EXERCISE OBJECTIVE:
Use the forum post on the Hyper-V network boot failure to answer the following.
1. Which FOG version is listed?
2. What is the NBP filename in the boot output?
3. With which release was VM UEFI booting working on May 5th?

DOCUMENT SEGMENT:
────────────────────────────────────────
Hyper-V 2016 Gen2 VM (UEFI) fails to complete network boot
- FOG Version: 1.4.0
- OS: CentOS 7.3.1611
- Service Version: n/a
- OS: n/a
I am unable to complete a network boot of a Hyper-V 2016 Generation 2 (UEFI) virtual machine. I have duplicated the problem with separate Hyper-V 2016 hosts and VMs.
I have tried kernels
The text of what happens.
PXE Network Boot using IPv4 ( ESC to cancel ) Performing DHCP Negotiation... Station IP address is 10.12.40.120 Server IP address is 10.12.40.14 NBP filename is ipxe.efi NBP filesize is 994048 Bytes Downloading NBP file... Successfully downloaded NBP file. iPXE initialising devices...ok iPXE 1.0.0+ (a19ac) -- Open Source Network Boot Firmware -- http://ipxe.org Features: DNS FTP HTTP HTTPS ISCSI NFS TFTP SRP VLAN AoE EFI Menu
… then it immediately restarts the VM to begin again at:
PXE Network Boot using IPv4 ( ESC to cancel )
UEFI booting is working on physical, while LEGACY booting continues to work on everything.
VM UEFI booting was working on May 5th with 1.4.0-RC4.
────────────────────────────────────────
DATA SECTION:
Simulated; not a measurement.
{"material": "amorphous SiO₂/largely crystalline HfO₂ with an oxide layer of 75% Nd and 25% Sr", "family": "dipole layers between amorphous silica and largely crystalline hafnia", "design": {"dopant": "Nd", "codopant": "Sr", "share": 25}, "added_cations_1e14_per_cm2": {"Nd": 5.44, "Sr": 1.81}, "method": "Learned potentials made this structure. NEP89 quenched the two films, and PET-MAD relaxed them, and then, with every mass set to 25 u, melted the middle of the stack at 5000 K, held it at 3200 K for 4.5 ps, cooled it to 1400 K in 9 ps and then to 100 K, and relaxed it. r²SCAN in our DFT code at 500 eV (PAW, Γ point, dipole correction) then relaxed it for up to 12 steps, towards 0.12 eV/Å. Atoms tagged 0 stayed where the potentials put them, and those tagged 2 moved as one body. The undoped stacks' and crystalline oxides' values were calculated beforehand in our DFT code, with the same PAW files. A threshold shift is the vacuum step of a blank, which is the same stack with a layer of HfO₂, less this stack's. The learned potential is poor for open 4f shells, so it melted La in place of Nd, and only the DFT relaxation tells the two apart. There Nd is trivalent, with its 4f electrons held in the core, so their levels are left out of the gap.", "check_against_measurements": "This method missed its check: for six elements, differences between mean shifts were 0.32 V off, where 0.25 was allowed and predicting no change gives 0.44. That supports a large change's direction, and not its size. The other quantities are unchecked. No measured shift was compared for Nd. Measured with Sr alone, in other stacks: the most negative of five caps of unknown dose (Kirsch et al., Applied Physics Letters, 2008), whose shifts were 0.25 to 0.6 V in size (Sivasubramani et al., VLSI Symposium 2007).", "limits": "There is no silicon channel, gate metal or fixed charge, and the layer was put at the interface by hand. The potentials have no explicit long-range electrostatics. PET-MAD's energies favour large dipoles more than r²SCAN's do, so it probably exaggerates differences between layers. The slab's free faces can set its gap. The melt's height is fixed by an assumed volume for each oxide, which the added thickness mostly repeats.", "note": "This is one small glass. Its step scatters from glass to glass by 0.6 to 1.2 V, depending on the layer, so only the mean of many is a prediction. A state's shares are as our DFT code divides it among the atoms, and another division would give other shares.", "caution": "Some of these results are doubtful; see the notes after them.", "zero_of_the_shifts": "The blank only adds HfO₂ to HfO₂, which should shift nothing, yet its vacuum step lies 0.26 ± 0.05 V from that of the stack with no layer, for an unknown cause. So the zero of these shifts is unsure by about that much, and those from the blank were mostly more negative than the measured ones.", "threshold_shift_of_all_cells_V": {"mean": -0.916, "standard_error": 0.079, "cells": 127, "mean_from_the_stack_with_no_layer": -0.652}, "r2SCAN": {"vacuum_step_hafnia_less_silica_eV": -1.391, "slab_gap_eV": 4.12, "highest_filled_state_shares": {"O": 0.94, "Si": 0.03, "Hf": 0.01, "Nd": 0.01, "Sr": 0.01}, "lowest_empty_state_shares": {"O": 0.43, "Si": 0.0, "Hf": 0.55, "Nd": 0.02, "Sr": 0.0}, "threshold_shift_V": -0.004, "largest_force_left_eV_per_angstrom": 0.086, "dopants": {"Nd": {"effective_coordination_number": 5.48, "oxygen_bond_angstrom": 2.4, "share_of_its_oxygens_on_Si": 0.46, "share_of_its_oxygens_on_Hf": 0.64}, "Sr": {"effective_coordination_number": 6.56, "oxygen_bond_angstrom": 2.567, "share_of_its_oxygens_on_Si": 0.4, "share_of_its_oxygens_on_Hf": 0.67}}, "Si_O_Si_bridges": 42, "oxygens_on_one_Si": 12, "O_O_bonds": 0}, "structure_from_the_learned_potentials": {"cell_angstrom": [10.5, 10.5, 29.0], "elements": "O O Si O Si O O O O O Si Si O O O O O O O Si O O Si O O O O O Si O O O O Si O Si O Si O O Si O O O Si O O O Si O Si Si Si Si Si O O O O O O O O O Si Si Si Si O Si O Si O O O Hf O O O O O O O Hf Hf O O O O O Hf Hf O O O O O O Hf Hf O O Hf O Hf O O Hf Hf O Hf Hf O O Hf O Hf O O Hf O O O O O O Hf O Hf O O Hf O O O Hf O Hf Hf O O Hf Hf O O Nd Nd Sr O Nd O O O Nd Sr O O O O O O Nd Nd", "tags": "1110110010000111110001001100101010111010100110110100000000110000011111112122121211122221112122111121111112211221122212222121222211221112112221121111111111111111111", "positions_angstrom": [[4.582, 4.182, 10.498], [10.463, 4.077, 9.496], [1.038, 0.655, 8.991], [2.556, 7.418, 8.565], [4.636, 0.315, 13.213], [10.058, 9.934, 14.441], [2.048, 0.667, 7.738], [3.734, 3.728, 5.805], [1.324, 9.672, 9.632], [0.396, 8.59, 7.521], [4.088, 7.032, 8.215], [5.14, 9.681, 6.686], [4.251, 5.845, 7.128], [1.458, 1.113, 13.238], [2.301, 3.319, 14.175], [2.402, 3.457, 11.621], [0.254, 7.318, 9.854], [9.624, 6.021, 11.967], [7.866, 5.01, 7.416], [4.957, 4.532, 6.489], [5.914, 10.472, 7.888], [8.033, 0.01, 9.42], [1.022, 4.642, 8.379], [4.654, 8.32, 7.425], [3.873, 1.584, 12.544], [6.27, 8.779, 9.975], [7.579, 8.41, 7.716], [7.849, 2.363, 8.155], [10.473, 2.892, 10.702], [9.134, 9.117, 5.644], [10.462, 3.293, 12.252], [1.551, 3.405, 7.467], [7.084, 4.253, 9.816], [1.189, 8.236, 8.869], [9.614, 8.587, 11.946], [9.536, 7.249, 10.946], [4.076, 8.033, 20.441], [7.139, 3.821, 8.235], [3.087, 5.963, 11.8], [9.204, 5.132, 5.273], [3.075, 4.689, 10.797], [6.347, 9.361, 5.611], [3.873, 10.435, 6.013], [2.315, 4.98, 9.378], [10.276, 8.589, 13.443], [7.524, 7.031, 5.53], [6.254, 6.118, 11.496], [10.09, 0.917, 8.285], [2.306, 0.413, 6.155], [1.114, 1.769, 10.167], [7.704, 5.474, 5.867], [7.001, 9.549, 8.711], [0.225, 5.644, 5.66], [2.143, 3.384, 5.925], [7.676, 8.526, 6.091], [5.615, 3.677, 7.706], [6.231, 4.824, 5.461], [2.024, 1.841, 5.421], [5.208, 6.628, 9.335], [6.403, 3.634, 12.37], [0.423, 7.21, 5.204], [0.58, 5.734, 7.254], [1.295, 9.807, 5.489], [1.266, 4.502, 5.096], [0.193, 8.676, 5.929], [6.498, 7.189, 10.2], [6.048, 4.487, 11.029], [8.755, 1.391, 9.062], [8.128, 7.125, 10.104], [2.464, 2.368, 12.862], [5.303, 3.198, 14.76], [6.398, 2.63, 13.751], [9.24, 6.946, 22.07], [2.676, 6.048, 15.566], [7.491, 9.699, 23.843], [5.743, 8.41, 23.463], [3.911, 0.86, 20.274], [2.245, 4.427, 21.88], [4.156, 5.299, 20.181], [3.995, 2.017, 23.902], [9.558, 7.48, 14.415], [5.953, 7.018, 18.443], [6.454, 3.075, 19.331], [9.247, 3.168, 23.468], [0.492, 0.583, 22.369], [5.749, 4.418, 21.883], [0.496, 2.017, 23.896], [9.825, 3.053, 17.095], [0.377, 0.683, 20.141], [8.064, 8.346, 19.752], [9.241, 8.411, 23.462], [2.617, 7.541, 16.866], [3.988, 9.701, 23.838], [7.492, 7.259, 23.89], [2.291, 6.712, 18.689], [5.871, 9.812, 18.715], [4.451, 8.103, 16.234], [0.17, 8.288, 19.901], [7.492, 5.828, 22.363], [9.332, 9.91, 19.659], [9.819, 6.958, 17.509], [10.002, 4.658, 14.853], [5.983, 8.255, 19.965], [7.67, 0.679, 20.19], [2.242, 8.471, 19.997], [3.99, 7.261, 23.889], [3.992, 4.456, 23.835], [2.263, 4.956, 19.696], [1.731, 10.23, 14.746], [0.488, 9.702, 23.834], [3.991, 5.83, 22.363], [9.441, 8.567, 16.292], [7.316, 6.064, 20.36], [7.497, 2.014, 23.904], [3.993, 0.583, 22.375], [0.494, 4.457, 23.831], [6.131, 6.676, 16.378], [5.746, 9.669, 21.885], [2.243, 6.949, 22.065], [5.747, 3.165, 23.47], [2.245, 1.697, 22.081], [8.578, 4.976, 18.638], [5.742, 6.943, 22.073], [4.785, 9.395, 12.514], [2.24, 9.673, 21.879], [9.245, 4.422, 21.88], [2.246, 3.168, 23.466], [5.746, 1.694, 22.088], [5.639, 1.227, 19.444], [4.684, 1.453, 17.645], [9.243, 1.697, 22.084], [7.494, 0.58, 22.376], [0.399, 5.572, 20.245], [2.624, 9.347, 18.319], [5.243, 4.978, 17.304], [2.242, 8.413, 23.459], [2.306, 3.558, 18.387], [5.934, 4.985, 19.251], [0.492, 5.832, 22.358], [7.497, 4.455, 23.838], [9.237, 9.672, 21.883], [9.23, 6.668, 19.568], [9.433, 4.945, 16.791], [0.493, 7.261, 23.885], [1.548, 1.106, 16.126], [3.631, 3.746, 16.108], [2.131, 1.155, 18.427], [8.981, 2.874, 19.664], [7.385, 8.409, 16.24], [4.071, 7.41, 13.363], [1.197, 8.679, 16.101], [7.726, 5.505, 16.003], [1.42, 8.463, 13.403], [5.589, 10.155, 16.419], [1.133, 5.393, 13.294], [6.096, 0.989, 13.623], [3.81, 10.416, 14.631], [5.828, 6.461, 14.39], [7.915, 2.85, 14.225], [9.417, 10.009, 17.671], [9.057, 2.112, 10.459], [8.043, 5.428, 13.648], [10.151, 2.341, 14.71]]}, "structure_after_r2SCAN": {"cell_angstrom": [10.5, 10.5, 29.0], "elements": "O O Si O Si O O O O O Si Si O O O O O O O Si O O Si O O O O O Si O O O O Si O Si O Si O O Si O O O Si O O O Si O Si Si Si Si Si O O O O O O O O O Si Si Si Si O Si O Si O O O Hf O O O O O O O Hf Hf O O O O O Hf Hf O O O O O O Hf Hf O O Hf O Hf O O Hf Hf O Hf Hf O O Hf O Hf O O Hf O O O O O O Hf O Hf O O Hf O O O Hf O Hf Hf O O Hf Hf O O Nd Nd Sr O Nd O O O Nd Sr O O O O O O Nd Nd", "tags": "1110110010000111110001001100101010111010100110110100000000110000011111112122121211122221112122111121111112211221122212222121222211221112112221121111111111111111111", "positions_angstrom": [[4.596, 4.199, 10.484], [10.466, 4.099, 9.489], [1.037, 0.656, 8.99], [2.556, 7.418, 8.565], [4.583, 0.452, 13.004], [10.007, 10.071, 14.145], [2.048, 0.667, 7.738], [3.734, 3.728, 5.805], [1.309, 9.671, 9.636], [0.396, 8.59, 7.521], [4.088, 7.032, 8.215], [5.14, 9.681, 6.686], [4.251, 5.845, 7.128], [1.432, 1.293, 13.038], [2.316, 3.462, 14.044], [2.328, 3.616, 11.506], [0.274, 7.261, 9.792], [9.561, 6.059, 11.842], [7.866, 5.01, 7.416], [4.957, 4.532, 6.489], [5.914, 10.472, 7.888], [8.031, 0.011, 9.418], [1.022, 4.642, 8.379], [4.654, 8.32, 7.425], [3.871, 1.754, 12.35], [6.29, 8.768, 9.977], [7.579, 8.41, 7.716], [7.849, 2.363, 8.155], [10.468, 2.913, 10.681], [9.134, 9.117, 5.644], [10.424, 3.372, 12.21], [1.551, 3.405, 7.467], [7.115, 4.254, 9.795], [1.189, 8.236, 8.869], [9.537, 8.648, 11.694], [9.493, 7.253, 10.794], [4.125, 8.344, 20.061], [7.139, 3.821, 8.235], [3.138, 6.091, 11.655], [9.204, 5.132, 5.273], [3.108, 4.787, 10.705], [6.347, 9.361, 5.611], [3.873, 10.435, 6.013], [2.349, 5.02, 9.293], [10.234, 8.707, 13.17], [7.524, 7.031, 5.53], [6.325, 6.119, 11.422], [10.091, 0.919, 8.28], [2.306, 0.413, 6.155], [1.115, 1.791, 10.149], [7.704, 5.474, 5.867], [7.001, 9.549, 8.711], [0.225, 5.644, 5.66], [2.143, 3.384, 5.925], [7.676, 8.526, 6.091], [5.615, 3.677, 7.706], [6.231, 4.824, 5.461], [2.024, 1.841, 5.421], [5.212, 6.621, 9.314], [6.485, 3.66, 12.296], [0.423, 7.21, 5.204], [0.58, 5.734, 7.254], [1.295, 9.807, 5.489], [1.266, 4.502, 5.096], [0.193, 8.676, 5.929], [6.523, 7.176, 10.127], [6.07, 4.509, 10.98], [8.754, 1.388, 9.056], [8.13, 7.079, 9.911], [2.466, 2.524, 12.724], [5.34, 3.26, 14.621], [6.45, 2.665, 13.669], [9.292, 7.278, 21.645], [2.734, 6.275, 15.228], [7.542, 10.03, 23.419], [5.795, 8.741, 23.039], [3.942, 1.186, 19.859], [2.297, 4.758, 21.455], [4.203, 5.6, 19.772], [4.046, 2.348, 23.478], [9.524, 7.613, 14.161], [5.98, 7.334, 18.051], [6.472, 3.373, 18.895], [9.299, 3.499, 23.043], [0.544, 0.914, 21.945], [5.8, 4.749, 21.458], [0.548, 2.348, 23.472], [9.956, 3.368, 16.897], [0.441, 1.019, 19.709], [8.111, 8.672, 19.332], [9.293, 8.742, 23.038], [2.662, 7.778, 16.52], [4.04, 10.032, 23.413], [7.544, 7.59, 23.466], [2.34, 6.995, 18.34], [5.905, 10.13, 18.29], [4.466, 8.347, 15.808], [0.212, 8.603, 19.51], [7.544, 6.158, 21.939], [9.378, 10.231, 19.237], [9.832, 7.216, 17.175], [9.989, 4.829, 14.603], [6.028, 8.577, 19.549], [7.713, 0.991, 19.766], [2.292, 8.77, 19.593], [4.041, 7.592, 23.465], [4.044, 4.787, 23.411], [2.322, 5.221, 19.303], [1.667, 10.386, 14.484], [0.54, 10.033, 23.41], [4.043, 6.161, 21.939], [9.396, 8.81, 15.945], [7.33, 6.436, 19.968], [7.548, 2.346, 23.48], [4.045, 0.914, 21.951], [0.546, 4.788, 23.406], [6.162, 6.954, 15.996], [5.798, 10.0, 21.46], [2.295, 7.28, 21.641], [5.799, 3.496, 23.046], [2.297, 2.028, 21.657], [8.51, 5.28, 18.297], [5.794, 7.274, 21.649], [4.692, 9.541, 12.296], [2.292, 10.004, 21.455], [9.296, 4.753, 21.456], [2.297, 3.5, 23.041], [5.797, 2.025, 21.664], [5.647, 1.54, 18.99], [4.615, 1.747, 17.235], [9.295, 2.028, 21.659], [7.546, 0.911, 21.952], [0.448, 5.864, 19.823], [2.682, 9.636, 17.915], [5.251, 5.292, 16.947], [2.293, 8.744, 23.034], [2.406, 3.813, 18.003], [6.008, 5.295, 18.856], [0.543, 6.163, 21.933], [7.549, 4.786, 23.414], [9.288, 10.003, 21.459], [9.259, 6.984, 19.206], [9.459, 5.229, 16.502], [0.545, 7.592, 23.461], [1.419, 1.239, 15.868], [3.696, 3.986, 15.881], [2.166, 1.434, 18.061], [9.03, 3.176, 19.274], [7.354, 8.712, 15.878], [4.006, 7.575, 13.184], [1.186, 8.827, 15.798], [7.734, 5.74, 15.715], [1.377, 8.603, 13.118], [5.547, 10.398, 16.03], [1.116, 5.557, 13.087], [6.065, 1.039, 13.51], [3.729, 10.604, 14.406], [5.841, 6.627, 14.053], [7.954, 2.866, 14.171], [9.437, 10.303, 17.26], [9.065, 2.113, 10.448], [8.007, 5.448, 13.438], [10.233, 2.546, 14.568]]}, "notes_on_the_results": {"known_limit": "Where our DFT code holds a lanthanide's 4f shell in the core, it uses pslibrary's PAW files with an added f projector. That projector was set by agreement with VASP, so a repeat in VASP isn't wholly independent. "}, "run_times": ["melt and quench of 2 cells with the learned potential PET-MAD, 64 runs (163 atoms): 2,033 to 6,012 s each on 4 vCPUs (AMD EPYC, Intel Xeon).", "r²SCAN relaxation in our DFT code, 127 runs (163 atoms): 137 to 803 s each on 16 vCPUs (AMD EPYC, Intel Xeon).", "HSE06 single point in our DFT code, 4 runs (163 atoms): 498 to 912 s each on 16 vCPUs (AMD EPYC, Intel Xeon)."]}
────────────────────────────────────────
SOLUTION TO THIS PROBLEM:
1. The FOG version listed is 1.4.0.
2. The NBP filename is ipxe.efi.
3. VM UEFI booting was working on May 5th with 1.4.0-RC4.